RE: [PATCH bpf-next 1/2] bpf: switch most helper return values from 32-bit int to 64-bit long

From: John Fastabend <john.fastabend@gmail.com>
To: Andrii Nakryiko <andriin@fb.com>,
	bpf@vger.kernel.org, netdev@vger.kernel.org, ast@fb.com,
	daniel@iogearbox.net
Cc: andrii.nakryiko@gmail.com, kernel-team@fb.com,
	Andrii Nakryiko <andriin@fb.com>
Subject: RE: [PATCH bpf-next 1/2] bpf: switch most helper return values from 32-bit int to 64-bit long
Date: Wed, 17 Jun 2020 23:49:01 -0700	[thread overview]
Message-ID: <5eeb0e5dcb010_8712abba49be5bc91@john-XPS-13-9370.notmuch> (raw)
In-Reply-To: <20200617202112.2438062-1-andriin@fb.com>

Andrii Nakryiko wrote:
> Switch most of BPF helper definitions from returning int to long. These
> definitions are coming from comments in BPF UAPI header and are used to
> generate bpf_helper_defs.h (under libbpf) to be later included and used from
> BPF programs.

_Your goal_:
Answer these questions about the BPF patch email above.
(a) According to the subject, what type and bit width are most helper return values switched to?
(b) Who sent the reply?
(c) Which file are the helper definitions used to generate?

_Data provided_:
{"compound": "fivefold-coordinated site on ScF3(100)", "system": "reaction Sc(acac)* + 2 F* → Sc vacancy + ScF2(acac)(g) at a top Sc atom (originally bonded to 5 F), 1.62 nm² supercell", "method": "ωB97M-V//r²SCAN+rVV10", "remark": "not checked against measurements; the vacancy's form may be peculiar to r2SCAN+rVV10", "E_des(etch product) [eV]": 5.48}
{"compound": "(001) CuCl2 surface", "system": "reaction Cu(hfac)2* → Cu vacancy + Cu(hfac)2(g) at a top Cu atom (originally bonded to 4 Cl), 1.67 nm² supercell", "method": "rev-vdW-DF2//r²SCAN+rVV10", "remark": "not checked against measurements; a lower magnetic state may exist; its electronic state is in doubt", "E_des(etch product) [eV]": 1.31}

## Zr3GeN (Cmcm, orthorhombic), Mo_Zr (14-fold site), 1 out of 18
DFT-PBEsol results
energy of substitution: 1.64 eV

## Zr3FeN (Cmcm, orthorhombic), Al_Fe, 1 out of 6
DFT-PBEsol results
energy of substitution: -0.22 eV

## PtPdSn4 (P4/mmm, tetragonal), Cu_Pt, 1 out of 4
r²SCAN+D3(BJ) results
remark: doubtful: it includes the strain energy of another functional's geometry
energy of substitution: 1.57 eV

## Sc3Ru2In3 (P-62m), Ga substituting for In, 1 in 9
r²SCAN+SOC results
energy of substitution: -0.04 eV

## ordered In0.625Ga0.375Te0.25Se0.75 (P1, triclinic), Cl_Se (site 3 of 6), 1 out of 12
r²SCAN+D3(BJ) results
energy of substitution: 0.72 eV

## Ga5AlAs2Sb4 (Pm, monoclinic), Sn_Al, 1 out of 4
DFT (LDA) results
remark: doubtful: it includes the strain energy of another functional's geometry
energy of substitution: 0.85 eV

## Sc3RuAl3Sn2 (P-62m, hexagonal), Hf_Sc, 1 out of 9
DFT-PBEsol results
energy of substitution: 0.53 eV

## KH3O2 (P21/c), Rb substituting for K, 1 in 8
DFT-HSE06 results
remark: doubtful: the cell isn't fully relaxed
energy of substitution: 0.11 eV

## TaNb2MoS8 (P-6m2, hexagonal), Sc_Ta, 1 out of 4
HSE06+D3(BJ) results
remark: doubtful: it includes the strain energy of another functional's geometry
energy of substitution: -0.35 eV

## TiSn3S4Se4 (Pm, monoclinic), Bi_Sn (site 3 of 3), 1 out of 6
PET-OMAD-S (machine-learned potential) results
remark: doubtful: it includes the strain energy of another functional's geometry
energy of substitution: 1.08 eV

## Ba3ZnN2O (P4/mmm, tetragonal), As_N, 1 out of 8
DFT-PBEsol results
energy of substitution: 0.06 eV

## TiRhCo4 (F-43m), Mg substituting for Ti, 1 in 4
DFT-r2SCAN results
remark: doubtful
energy of substitution: 1.25 eV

Simulation summary

GW (G0W0@HSE06) gives CH4N2S (Pmc21) a computed E_g^dir of 6.342 eV.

First-principles data

compound & space group & theory & result \\
\hline
C$_{8}$H$_{6}$FKO$_{3}$ & P2$_{1}$/c, no. 14 & r²SCAN+rVV10 & electron mass (along b) 2.2 m_e; electron mass (along c) 2.3 m_e \\
TlAgTiBr6 & P312 & r²SCAN+rVV10 & electron mass (in the ab plane) 2.7 m_e; electron mass (along c) 2.5 m_e \\
Sn$_{3}$BaO$_{4}$ & P-62c, no. 190 & r2SCAN & electron mass (in the ab plane) 0.53 m_e; electron mass (along c) 1.1 m_e \\
C$_{5}$H$_{9}$NO$_{3}$S & P-1, no. 2 & r²SCAN+rVV10 & electron mass (at 27° from [1−10]) 3.5 m_e; electron mass (at 8° from [111]) 4.3 m_e; electron mass (at 15° from [11−1]) 12 m_e \\
SrLiTeBr & R-3m, no. 166 & r²SCAN+rVV10 & electron mass (in the ab plane) 0.43 m_e; electron mass (along c) 1.1 m_e \\
C$_{3}$H$_{3}$O$_{3}$N$_{3}$ & C2/c, no. 15 & r²SCAN+rVV10 & electron mass (at 10° from c) 2.1 m_e; electron mass (along b) 4.0 m_e; electron mass (at 10° from the normal to the bc plane) 11 m_e \\
Ba2ThPoO6 & R-3 & r2SCAN & electron mass (in the ab plane) 1.3 m_e; electron mass (along c) 0.76 m_e \\
C$_{4}$H$_{4}$CdN$_{4}$O$_{6}$ & P2$_{1}$/c, no. 14 & r²SCAN+rVV10 & electron mass (along b) 1.7 m_e; electron mass (along c) 6.5 m_e \\
C$_{10}$H$_{10}$Cl$_{2}$O$_{3}$ & P2$_{1}$, no. 4 & r²SCAN+rVV10 & electron mass (at 4° from c) 2.1 m_e; electron mass (along b) 3.2 m_e; electron mass (at 4° from the normal to the bc plane) 32 m_e \\
MgBa$_{2}$Te$_{3}$O$_{12}$ & R-3m, no. 166 & r2SCAN & electron mass (in the ab plane) 0.44 m_e; electron mass (along c) 0.37 m_e \\
PaIn$_{2}$BaBr$_{8}$ & P2/m, no. 10 & r²SCAN+rVV10 & electron mass (along b) 11 m_e; electron mass (at 13° from the normal to the bc plane) 17 m_e; electron mass (at 13° from c) 25 m_e \\
Sm$_{2}$SiO$_{4}$Te & P2$_{1}$/c, no. 14 & r2SCAN & electron mass (along c) 1.5 m_e; electron mass (along b) 1.8 m_e; electron mass (normal to the bc plane) 8.6 m_e \\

Calculated properties

Compound & System & Method & Remark & Mg 2p3/2 binding energy shift relative to the substrate peak [eV] \\
\hline
clean MgO(100) slab & surface Mg atom (bonded to 5 O; 2.2 Å below the adsorbate-free surface's top heavy atom) beside the adsorbed product of the step SiMe3(NMe2) → SiMe3* + NMe2*, adsorbate coverage of 0.71 per nm² & PBEsol ΔSCF on r²SCAN+rVV10 geometries & its lab check passed, but had no case like this; the product may have lower forms & 0.42 \\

corundum-type Ti2O3 [R-3c], (11-20) surface, 10.1 Å film by DFT-HSE06 (remark: doubtful: this k-mesh is coarse for a metal) => conduction band minimum below the vacuum level 3.31 eV
RbIF, (101) thin film, slab thickness of about 8 Å, surface indexed in the ordered cell by DFT-PBEsol => conduction band minimum below the vacuum level 2.69 eV
(100) K₂CuVSe₄ surface [Fddd], 4.2-Å-thick slab by r2SCAN+rVV10 => conduction band minimum below the vacuum level 3.89 eV
(001) Ge surface [P4₂/mnm], 10.0 Å film with H-terminated surfaces by DFT-PBEsol => conduction band minimum below the vacuum level 3.65 eV
(010) Tl₂PdHgCl₆ surface [C2/m], 10.2-Å-thick slab by HLE17 => conduction band minimum below the vacuum level 6.31 eV
(100) K₂HOBr surface [P2₁/m], 12.6-Å-thick slab by HISS+SOC => conduction band minimum below the vacuum level 0.73 eV
(112̄0) anti-CdCl2-type Cs₂O surface, 8.3-Å-thick slab by PBE0@PBE => conduction band minimum below the vacuum level 0.86 eV; vs lab value: Cs2O (R-3m): electron affinity = 0.6 eV
Cs2TlCl5 [I4mm], (100) surface, 15.4 Å film by HISS+SOC => conduction band minimum below the vacuum level 4.33 eV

## rhombohedral Ge6 Sn1 (space group R-3m)
GFN1-xTB (tight binding) results
density of states within about 0.4 eV of the Fermi energy: 0.086 states/eV per atom

## monoclinic Ag1 Cu2 (space group Cm)
HSE06 results
density of states within about 0.4 eV of the Fermi energy: 0.235 states/eV per atom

amorphous phase of InGaZnO$_4$ (270 K/ps quench), O atom (bonded to 2 In, 1 Ga and 1 Zn at 1.92 to 2.37 Å), defect-free, melt-quenched sample 8 by r2SCAN (remark: such values missed their lab check; a learned potential made the glass; the sign means little, as η is near 1) → ¹⁷O quadrupole coupling C_Q (eQV_zz/h) -2.40 MHz, EFG tensor asymmetry 0.94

## tetragonal Eu₄Sb₂O (space group I4/mmm, #139)
r2SCAN+rVV10 results
bulk elastic modulus: 51 GPa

Simulation summary

SrCaTi2O6 (#225)
functional: MACE-MPA-0 (machine-learned potential)
G_Hill: 105.7 GPa
Young's modulus (Voigt–Reuss–Hill average): 264.6 GPa
single-crystal elastic constant C11: 323.0 GPa
single-crystal elastic constant C12: 105.3 GPa
single-crystal elastic constant C44: 103.6 GPa
polycrystalline Poisson's ratio ν (Hill average): 0.252

Hf2PtNiSi2 (#11)
functional: SevenNet-l3i5 (machine-learned potential)
G_Hill: 59.04 GPa
Young's modulus (Voigt–Reuss–Hill average): 159.6 GPa

RbLiTa2O6 (#160)
functional: MACE-MPA-0 (machine-learned potential)
G_Hill: 25.03 GPa
Young's modulus (Voigt–Reuss–Hill average): 70.72 GPa
polycrystalline Poisson's ratio ν (Hill average): 0.413

Ba2ZnS3 (P-6)
functional: SevenNet-0 (machine-learned potential)
G_Hill: 8.67 GPa
Young's modulus (Voigt–Reuss–Hill average): 23.30 GPa
single-crystal elastic constant C11: 46.00 GPa
single-crystal elastic constant C12: 31.98 GPa
single-crystal elastic constant C13: 9.27 GPa
single-crystal elastic constant C33: 38.76 GPa

Ga2InSb3 (#156)
functional: DFT-PBEsol
G_Hill: 26.11 GPa
Young's modulus (Voigt–Reuss–Hill average): 66.54 GPa
single-crystal elastic constant C11: 86.77 GPa
single-crystal elastic constant C12: 31.45 GPa
single-crystal elastic constant C13: 27.22 GPa
single-crystal elastic constant C33: 96.43 GPa

4H-Ge (P63/mmc), started as P63/mmc
functional: GFN1-xTB (tight binding)
G_Hill: 30.20 GPa
Young's modulus (Voigt–Reuss–Hill average): 79.16 GPa
single-crystal elastic constant C11: 112.0 GPa
single-crystal elastic constant C12: 55.04 GPa
single-crystal elastic constant C13: 42.81 GPa
single-crystal elastic constant C33: 121.8 GPa
measured: Ge (Fd-3m): shear modulus = 55.7 GPa (isotropic average), Young's modulus = 138 GPa

Mg2SnSiP4 (#5)
functional: MACE-MPA-0 (machine-learned potential)
G_Hill: 27.44 GPa
Young's modulus (Voigt–Reuss–Hill average): 73.60 GPa
polycrystalline Poisson's ratio ν (Hill average): 0.341
longitudinal sound velocity v_l (polycrystalline): 6.296 km s⁻¹
isotropic aggregate V_S: 3.093 km s⁻¹
Debye temperature Θ_D from the average sound velocity: 363.1 K

Hg2SSe (#115)
functional: DFT-PBE
remark: doubtful
G_Hill: 13.38 GPa
Young's modulus (Voigt–Reuss–Hill average): 36.60 GPa
single-crystal elastic constant C11: 70.20 GPa
single-crystal elastic constant C12: 27.38 GPa
single-crystal elastic constant C13: 41.01 GPa
single-crystal elastic constant C33: 56.17 GPa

- TaIrTe4, sheet: r2SCAN ionization potential (IP) 4.55 eV
- BeZnCdTe3 [Cc]: HSE06 calculated band gap Eg 2.49 eV
- Si5CGe4 [R3m], (11-20) surface plane, 7.5 Å thick layer: LDA workfunction 4.82 eV
- AlSi2TaO8 [I-4m2], neutral silicon vacancy (site 2 of 2), 24-atom simulation cell, with respect to the elemental phases: LDA (remark: doubtful) energy of formation 11.89 eV
- Sn4HfGe3N8 [Pm]: PBE (remark: doubtful: it includes the strain energy of another functional's geometry) enthalpy of formation -0.04 eV atom⁻¹
- gallium(II) selenide (GaSe), neutral gallium vacancy in a sheet, 36-atom supercell at -0.8% equibiaxial in-plane strain, gallium-rich environment: MACE-MPA-0+D3(BJ) (machine-learned potential) energy of formation 2.28 eV
- AgSn2 [Fm-3m], Ga substituting for Sn, 1 in 16: r2SCAN lattice parameter a 6.707 Å, mean distance between the dopant and its 4 nearest neighbours 2.823 Å, change in average atomic volume -1.406 %
- MoCoSi [F-43m]: AM05 largest atomic spin magnetic moment 0.329 μ_B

First-principles data

compound	symmetry	functional	remark	formation energy from the elements [eV/atom]
LiAuTiMg	F-43m, #216	r2SCAN meta-GGA	-	-0.34
Zn3CdAs4O14	P1	DFT (PBEsol)	-	-1.33
AuHf₄GeN₂	P-6m2, #187	DFT (PBEsol)	-	-1.21
LaCaCsI₆	P312, #149	HSE06 hybrid DFT	doubtful: it includes the strain energy of another functional's geometry	-1.84
Al4GaPAs4	R3m	BEEF-vdW	-	-0.48
GaInScN₃	P3m1, #156	SCAN	doubtful: it includes the strain energy of another functional's geometry	-0.71
Ni₃VSe₄	P-43m, #215	vdW-DF-cx	-	-0.43
Au₃CaB	P4mm, #99	r2SCAN meta-GGA	-	-0.34
Zn₂Cu₆N	P4/mmm, #123	HSE06 hybrid DFT	-	0.12
Zn₂AgCu₃Y	Fmm2, #42	PET-OMat-S (machine-learned potential)	-	-0.22
ordered W₀.₃₇₅Mo₀.₆₂₅	Im-3m, #229	mBEEF	-	-0.01
RhLaMgSi₂	I-4m2, #119	r2SCAN meta-GGA	-	-0.78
Computed values

| crystal | space group | system | theory | result |
|---|---|---|---|---|
| CuAu-I-type GaSb0.5As0.5 | - | gap: HSE06, wavelength: 589, thickness: 500 | an independent-particle absorption spectrum (r2SCAN, shifted to HSE06's gap) | calculated absorption onset relative to the band gap 0.10 eV; RI at 589 nm 4.29; optical anisotropy Δn (589 nm) 0.048 |
| orthorhombic AgPS | Pnma | gap: HSE06, wavelength: 589, thickness: 500 | an independent-particle absorption spectrum (r2SCAN, shifted to HSE06's gap) | calculated absorption onset relative to the band gap 0.26 eV; RI at 589 nm 3.14; optical anisotropy Δn (589 nm) 0.621 |
| orthorhombic GeO8Ti3 | Cmmm | gap: HSE06, wavelength: 589, thickness: 500 | an independent-particle absorption spectrum (r2SCAN+rVV10, shifted to HSE06's gap) | calculated absorption onset relative to the band gap 0.64 eV; RI at 589 nm 2.43; optical anisotropy Δn (589 nm) 0.175 |
| tetragonal As4Ba2Fe2O11 | I4/mcm | gap: HSE06, wavelength: 589, thickness: 500 | an independent-particle absorption spectrum (r2SCAN+U, shifted to HSE06's gap) | calculated absorption onset relative to the band gap 0.08 eV; RI at 589 nm 2.00; optical anisotropy Δn (589 nm) 0.016 |
| BaSrLuBiO6 | Pc | gap: HSE06, wavelength: 302, thickness: 500 | an independent-particle absorption spectrum (r2SCAN, shifted to HSE06's gap) | calculated absorption onset relative to the band gap 0.23 eV; RI at 302 nm 2.70; optical anisotropy Δn (302 nm) 0.046 |
| tetragonal AgAs2In3S2 | P-4m2 | gap: HSE06, wavelength: 589, thickness: 500 | an independent-particle absorption spectrum (r2SCAN+rVV10, shifted to HSE06's gap) | calculated absorption onset relative to the band gap 0.03 eV; RI at 589 nm 3.07; optical anisotropy Δn (589 nm) 0.009 |
| rhombohedral AsGaSZn | R3m | gap: own, wavelength: 589, thickness: 500 | r²SCAN | calculated absorption onset relative to the band gap 0.11 eV; calculated Kane parameter Ep for the transition across the lowest direct bandgap 5.83 eV; RI at 589 nm 3.00; optical anisotropy Δn (589 nm) 0.195 |
| monoclinic digallium tritelluride | Cc | - | an independent-particle absorption spectrum (r2SCAN, shifted to HSE06's gap) | calculated absorption onset relative to the band gap 0.41 eV; optical anisotropy Δn (589 nm) 0.463; RI at 589 nm 3.93 |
Calculated properties

Compound; Space group; System; Functional; Work function φ [eV]
AuSn; -; (110) thin film, about 15 Å thick, with Ag for the outermost Au; DFT-LDA; 4.4
tetragonal Ag4Sn; I4/m; (101) surface, 3.5 Å film; r2SCAN+D3(BJ)+SOC; 4.3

_Completed task_:
(a) They are switched to 64-bit long.
(b) John Fastabend sent the reply.
(c) They are used to generate bpf_helper_defs.h (under libbpf).